Where the line containing "Ti2SeS (P-3m1), 4 + 4 superlattice, relaxed in N12" appears in the records below, begin there and write out each line exactly until the last one, and nothing more.

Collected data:
################

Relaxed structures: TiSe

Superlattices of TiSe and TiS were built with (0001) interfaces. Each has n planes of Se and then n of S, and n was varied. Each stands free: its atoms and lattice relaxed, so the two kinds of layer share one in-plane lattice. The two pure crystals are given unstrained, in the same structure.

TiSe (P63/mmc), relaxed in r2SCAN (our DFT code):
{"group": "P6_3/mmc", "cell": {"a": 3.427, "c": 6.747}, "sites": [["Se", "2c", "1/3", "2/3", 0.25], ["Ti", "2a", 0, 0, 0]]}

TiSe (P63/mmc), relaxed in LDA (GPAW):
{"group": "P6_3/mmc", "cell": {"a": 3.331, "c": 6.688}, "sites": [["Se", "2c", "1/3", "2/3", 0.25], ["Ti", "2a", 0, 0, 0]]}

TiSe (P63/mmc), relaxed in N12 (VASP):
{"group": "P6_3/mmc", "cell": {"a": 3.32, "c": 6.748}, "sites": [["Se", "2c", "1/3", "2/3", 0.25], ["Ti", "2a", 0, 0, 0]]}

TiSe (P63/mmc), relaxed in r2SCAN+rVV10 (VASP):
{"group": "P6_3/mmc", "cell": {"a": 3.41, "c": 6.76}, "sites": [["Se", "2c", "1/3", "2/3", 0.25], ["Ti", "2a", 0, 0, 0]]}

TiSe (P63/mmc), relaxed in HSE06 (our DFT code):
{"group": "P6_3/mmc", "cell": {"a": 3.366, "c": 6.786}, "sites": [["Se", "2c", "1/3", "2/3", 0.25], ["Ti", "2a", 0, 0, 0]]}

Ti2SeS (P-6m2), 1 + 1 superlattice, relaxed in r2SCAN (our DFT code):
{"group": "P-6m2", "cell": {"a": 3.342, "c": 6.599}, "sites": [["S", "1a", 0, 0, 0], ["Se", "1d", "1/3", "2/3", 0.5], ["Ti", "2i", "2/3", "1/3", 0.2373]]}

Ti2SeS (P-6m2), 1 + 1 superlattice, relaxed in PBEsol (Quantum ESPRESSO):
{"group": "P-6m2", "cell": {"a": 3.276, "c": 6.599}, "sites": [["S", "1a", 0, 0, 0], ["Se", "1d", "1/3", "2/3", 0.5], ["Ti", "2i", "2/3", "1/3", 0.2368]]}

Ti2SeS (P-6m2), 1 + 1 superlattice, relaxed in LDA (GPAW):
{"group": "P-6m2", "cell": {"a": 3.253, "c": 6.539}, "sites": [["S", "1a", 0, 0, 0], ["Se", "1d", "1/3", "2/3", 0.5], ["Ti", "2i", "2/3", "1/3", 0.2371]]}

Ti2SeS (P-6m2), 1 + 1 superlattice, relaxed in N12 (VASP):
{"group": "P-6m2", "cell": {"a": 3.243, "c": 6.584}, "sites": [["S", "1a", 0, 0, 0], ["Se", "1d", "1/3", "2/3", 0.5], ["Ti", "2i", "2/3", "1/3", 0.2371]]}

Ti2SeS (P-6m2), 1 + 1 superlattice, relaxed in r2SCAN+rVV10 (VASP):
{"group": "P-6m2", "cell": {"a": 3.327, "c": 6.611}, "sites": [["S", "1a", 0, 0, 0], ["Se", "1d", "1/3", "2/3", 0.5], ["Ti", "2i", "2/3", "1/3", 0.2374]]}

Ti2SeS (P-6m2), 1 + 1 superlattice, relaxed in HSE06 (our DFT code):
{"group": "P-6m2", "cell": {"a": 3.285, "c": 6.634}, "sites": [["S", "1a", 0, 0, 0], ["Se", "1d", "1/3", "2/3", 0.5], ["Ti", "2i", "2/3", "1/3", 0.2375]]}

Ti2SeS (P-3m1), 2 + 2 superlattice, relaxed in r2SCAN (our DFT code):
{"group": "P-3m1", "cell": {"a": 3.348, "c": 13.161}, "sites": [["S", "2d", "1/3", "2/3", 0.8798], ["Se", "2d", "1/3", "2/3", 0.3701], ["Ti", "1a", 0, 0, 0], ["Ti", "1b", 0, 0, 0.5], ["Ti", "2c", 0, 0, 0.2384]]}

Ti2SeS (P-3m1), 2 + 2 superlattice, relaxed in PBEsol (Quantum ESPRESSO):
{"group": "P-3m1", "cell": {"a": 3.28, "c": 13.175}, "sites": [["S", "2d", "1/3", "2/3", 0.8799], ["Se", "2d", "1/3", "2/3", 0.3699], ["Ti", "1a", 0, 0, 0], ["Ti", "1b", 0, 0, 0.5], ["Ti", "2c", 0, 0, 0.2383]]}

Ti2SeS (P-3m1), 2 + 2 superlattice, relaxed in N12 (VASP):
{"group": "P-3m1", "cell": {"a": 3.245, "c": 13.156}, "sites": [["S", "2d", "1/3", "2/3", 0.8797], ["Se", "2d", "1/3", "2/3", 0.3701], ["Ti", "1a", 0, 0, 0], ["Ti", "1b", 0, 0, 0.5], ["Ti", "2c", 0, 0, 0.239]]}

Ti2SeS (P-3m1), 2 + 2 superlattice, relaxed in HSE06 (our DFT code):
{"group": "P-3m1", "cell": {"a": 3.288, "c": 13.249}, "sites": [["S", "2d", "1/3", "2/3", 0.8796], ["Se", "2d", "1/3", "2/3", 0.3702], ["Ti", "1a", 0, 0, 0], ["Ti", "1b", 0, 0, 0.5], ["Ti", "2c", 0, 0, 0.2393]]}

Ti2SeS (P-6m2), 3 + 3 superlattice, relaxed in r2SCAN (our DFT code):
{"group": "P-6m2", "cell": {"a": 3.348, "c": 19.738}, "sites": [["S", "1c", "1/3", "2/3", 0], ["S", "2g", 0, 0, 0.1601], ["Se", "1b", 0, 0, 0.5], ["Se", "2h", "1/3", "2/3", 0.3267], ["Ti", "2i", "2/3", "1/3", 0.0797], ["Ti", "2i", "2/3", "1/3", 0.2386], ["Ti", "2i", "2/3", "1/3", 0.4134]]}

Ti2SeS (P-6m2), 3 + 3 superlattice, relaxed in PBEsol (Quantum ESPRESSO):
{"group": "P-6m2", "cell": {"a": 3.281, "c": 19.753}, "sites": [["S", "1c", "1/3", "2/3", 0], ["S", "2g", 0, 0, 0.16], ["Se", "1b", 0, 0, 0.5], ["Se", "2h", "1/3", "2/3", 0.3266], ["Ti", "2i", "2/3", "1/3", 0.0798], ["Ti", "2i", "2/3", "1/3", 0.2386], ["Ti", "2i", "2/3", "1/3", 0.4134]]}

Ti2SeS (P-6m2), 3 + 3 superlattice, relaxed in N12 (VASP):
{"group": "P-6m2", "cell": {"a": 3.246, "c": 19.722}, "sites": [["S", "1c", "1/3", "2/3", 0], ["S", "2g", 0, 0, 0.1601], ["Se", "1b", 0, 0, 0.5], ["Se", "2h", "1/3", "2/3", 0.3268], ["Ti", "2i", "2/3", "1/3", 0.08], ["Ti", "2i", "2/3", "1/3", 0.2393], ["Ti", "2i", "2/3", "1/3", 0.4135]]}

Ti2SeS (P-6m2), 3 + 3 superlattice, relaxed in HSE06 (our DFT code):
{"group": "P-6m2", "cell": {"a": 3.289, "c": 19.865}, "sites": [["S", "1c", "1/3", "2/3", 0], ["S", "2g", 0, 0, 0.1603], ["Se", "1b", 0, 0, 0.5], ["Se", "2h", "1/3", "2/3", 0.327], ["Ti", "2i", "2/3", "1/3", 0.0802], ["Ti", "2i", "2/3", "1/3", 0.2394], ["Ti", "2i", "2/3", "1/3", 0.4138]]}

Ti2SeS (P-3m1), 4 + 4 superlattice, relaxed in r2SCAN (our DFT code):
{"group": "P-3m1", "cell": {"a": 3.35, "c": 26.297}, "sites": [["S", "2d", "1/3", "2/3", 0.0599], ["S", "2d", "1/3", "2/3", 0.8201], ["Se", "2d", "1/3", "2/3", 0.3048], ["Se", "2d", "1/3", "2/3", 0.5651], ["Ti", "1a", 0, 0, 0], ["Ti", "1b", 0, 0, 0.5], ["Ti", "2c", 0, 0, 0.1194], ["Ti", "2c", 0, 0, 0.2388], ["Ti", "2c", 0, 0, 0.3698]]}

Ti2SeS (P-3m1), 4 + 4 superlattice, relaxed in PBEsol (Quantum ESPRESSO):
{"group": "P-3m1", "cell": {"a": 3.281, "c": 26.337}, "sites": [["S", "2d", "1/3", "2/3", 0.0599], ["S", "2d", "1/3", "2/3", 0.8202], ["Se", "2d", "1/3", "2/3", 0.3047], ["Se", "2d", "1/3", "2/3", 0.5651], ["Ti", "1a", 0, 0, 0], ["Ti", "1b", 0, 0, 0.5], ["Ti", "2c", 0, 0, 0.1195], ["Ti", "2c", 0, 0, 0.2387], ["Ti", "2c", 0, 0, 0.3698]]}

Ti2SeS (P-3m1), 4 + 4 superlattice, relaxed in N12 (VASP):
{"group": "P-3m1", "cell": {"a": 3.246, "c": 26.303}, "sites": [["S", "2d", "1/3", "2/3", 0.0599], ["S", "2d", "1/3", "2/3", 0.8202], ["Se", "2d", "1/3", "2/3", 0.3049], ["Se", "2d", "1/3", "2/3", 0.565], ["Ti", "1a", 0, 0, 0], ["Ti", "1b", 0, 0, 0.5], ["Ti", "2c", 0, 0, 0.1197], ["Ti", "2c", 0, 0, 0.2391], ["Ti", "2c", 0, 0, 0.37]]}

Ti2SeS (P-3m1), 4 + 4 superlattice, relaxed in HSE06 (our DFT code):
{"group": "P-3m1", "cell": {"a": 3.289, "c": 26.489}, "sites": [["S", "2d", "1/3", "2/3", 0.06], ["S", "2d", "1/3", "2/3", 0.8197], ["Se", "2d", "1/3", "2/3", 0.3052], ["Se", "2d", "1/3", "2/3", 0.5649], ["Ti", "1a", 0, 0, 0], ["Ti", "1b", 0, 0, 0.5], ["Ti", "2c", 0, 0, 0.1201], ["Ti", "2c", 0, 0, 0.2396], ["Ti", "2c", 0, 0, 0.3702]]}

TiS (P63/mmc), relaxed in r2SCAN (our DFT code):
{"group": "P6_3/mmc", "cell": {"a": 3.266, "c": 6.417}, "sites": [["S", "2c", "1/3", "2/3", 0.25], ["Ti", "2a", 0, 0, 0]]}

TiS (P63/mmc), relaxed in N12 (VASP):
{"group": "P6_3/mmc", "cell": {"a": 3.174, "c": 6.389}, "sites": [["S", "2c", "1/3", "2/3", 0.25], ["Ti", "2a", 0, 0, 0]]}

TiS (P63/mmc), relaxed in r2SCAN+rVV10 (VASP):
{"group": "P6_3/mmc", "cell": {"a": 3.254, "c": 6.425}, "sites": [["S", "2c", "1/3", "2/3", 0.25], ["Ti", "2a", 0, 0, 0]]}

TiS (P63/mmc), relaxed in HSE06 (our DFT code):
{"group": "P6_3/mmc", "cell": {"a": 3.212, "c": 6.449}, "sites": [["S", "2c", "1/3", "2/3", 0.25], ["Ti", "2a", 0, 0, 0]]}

################

◆ **EXERCISE RESPONSE**:
Ti2SeS (P-3m1), 4 + 4 superlattice, relaxed in N12 (VASP):
{"group": "P-3m1", "cell": {"a": 3.246, "c": 26.303}, "sites": [["S", "2d", "1/3", "2/3", 0.0599], ["S", "2d", "1/3", "2/3", 0.8202], ["Se", "2d", "1/3", "2/3", 0.3049], ["Se", "2d", "1/3", "2/3", 0.565], ["Ti", "1a", 0, 0, 0], ["Ti", "1b", 0, 0, 0.5], ["Ti", "2c", 0, 0, 0.1197], ["Ti", "2c", 0, 0, 0.2391], ["Ti", "2c", 0, 0, 0.37]]}

Ti2SeS (P-3m1), 4 + 4 superlattice, relaxed in HSE06 (our DFT code):
{"group": "P-3m1", "cell": {"a": 3.289, "c": 26.489}, "sites": [["S", "2d", "1/3", "2/3", 0.06], ["S", "2d", "1/3", "2/3", 0.8197], ["Se", "2d", "1/3", "2/3", 0.3052], ["Se", "2d", "1/3", "2/3", 0.5649], ["Ti", "1a", 0, 0, 0], ["Ti", "1b", 0, 0, 0.5], ["Ti", "2c", 0, 0, 0.1201], ["Ti", "2c", 0, 0, 0.2396], ["Ti", "2c", 0, 0, 0.3702]]}

TiS (P63/mmc), relaxed in r2SCAN (our DFT code):
{"group": "P6_3/mmc", "cell": {"a": 3.266, "c": 6.417}, "sites": [["S", "2c", "1/3", "2/3", 0.25], ["Ti", "2a", 0, 0, 0]]}

TiS (P63/mmc), relaxed in N12 (VASP):
{"group": "P6_3/mmc", "cell": {"a": 3.174, "c": 6.389}, "sites": [["S", "2c", "1/3", "2/3", 0.25], ["Ti", "2a", 0, 0, 0]]}

TiS (P63/mmc), relaxed in r2SCAN+rVV10 (VASP):
{"group": "P6_3/mmc", "cell": {"a": 3.254, "c": 6.425}, "sites": [["S", "2c", "1/3", "2/3", 0.25], ["Ti", "2a", 0, 0, 0]]}

TiS (P63/mmc), relaxed in HSE06 (our DFT code):
{"group": "P6_3/mmc", "cell": {"a": 3.212, "c": 6.449}, "sites": [["S", "2c", "1/3", "2/3", 0.25], ["Ti", "2a", 0, 0, 0]]}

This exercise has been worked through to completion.